A Trumpian Caesar is too hot for corporations

Et tu, Delta?

The airline has become the latest underwriter of New York’s Shakespeare in the Park to pull its sponsorship over a production of Julius Caesar.

The protagonist was portrayed as a Donald Trump lookalike.

That’s too much for the airline which tweeted its disapproval.

Caesar, of course, is knifed in the third act. Spoiler alert: Cassius and Brutus are responsible.

“I don’t love President Trump, but he’s the president. You can’t assassinate him on a stage,” Laura Sheaffer, a sales manager at Salem Media, who attended the play tells Mediaite.

“Kathy Griffin got so much coverage for what she did, everyone was horrified, so why is no one horrified by this, which is essentially the murder of the President of the United States in front of 2,000 people?” Sheaffer said.
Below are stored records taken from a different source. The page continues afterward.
Simulation summary

## gamma-trititanium pentoxide, Cu_Ti defect (site 2 of 2), on 1 of 12 sublattice sites
GFN1-xTB (tight binding) results
DOS within ~0.4 eV of E_F: 1.105 states/eV per atom

## P3 Sc4 Se1 (space group Pm3̄m)
MS2 results
DOS within ~0.4 eV of E_F: 0.219 states/eV per atom

## Ag2 Si2 Y1 (space group I4/mmm), Sr_Y defect, on 1 of 5 sublattice sites
LDA results
DOS within ~0.4 eV of E_F: 0.249 states/eV per atom

## Mo2 Ta1 W2 (space group R3̄m)
r2SCAN results
DOS within ~0.4 eV of E_F: 0.430 states/eV per atom

## Al4 Co7 Ir1 Ta4 (space group Fd3̄m), two widely spaced dopants
HSE06 results
DOS within ~0.4 eV of E_F: 0.132 states/eV per atom
spin polarization around the Fermi energy: 90.10 %
total spin moment per cell: 16 μ_B
maximum local spin moment: 1.501 μ_B

## Y5InSe4 (space group I4/m), neutral Y vacancy (next to 1 In and 5 Se), 30-atom cell
PBEsol results
DOS within ~0.4 eV of E_F: 0.340 states/eV per atom

## Al3 As5 Ga3 N1 (space group Pm)
vdW-DF3-opt1 results
DOS within ~0.4 eV of E_F: 0.032 states/eV per atom

## CaAu2In (space group Fm-3m)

“The performance was well done, and the actors did a good job. It was fascinating to see the parallels between the Trump administration and Caesar’s rule, but murdering the president on stage was just too far,” Sheaffer said.

Delta sponsored a similar Caesar in the Twin Cities during the Obama administration with a presidential theme.

Bank of America also dropped its support.

The show’s director, Oskar Eustis, posted a statement saying it is the “extraordinary quality of Shakespeare’s writing to seem fresh whenever we encounter it again.”

Twitter, of course, provided the hot takes.

Meanwhile, NBC’s Megyn Kelly is giving airtime to Alec Jones, who insists that the Sandy Hook school massacre didn’t happen. The corporate underwriters are quiet on the subject.

The interview will air on Father’s Day.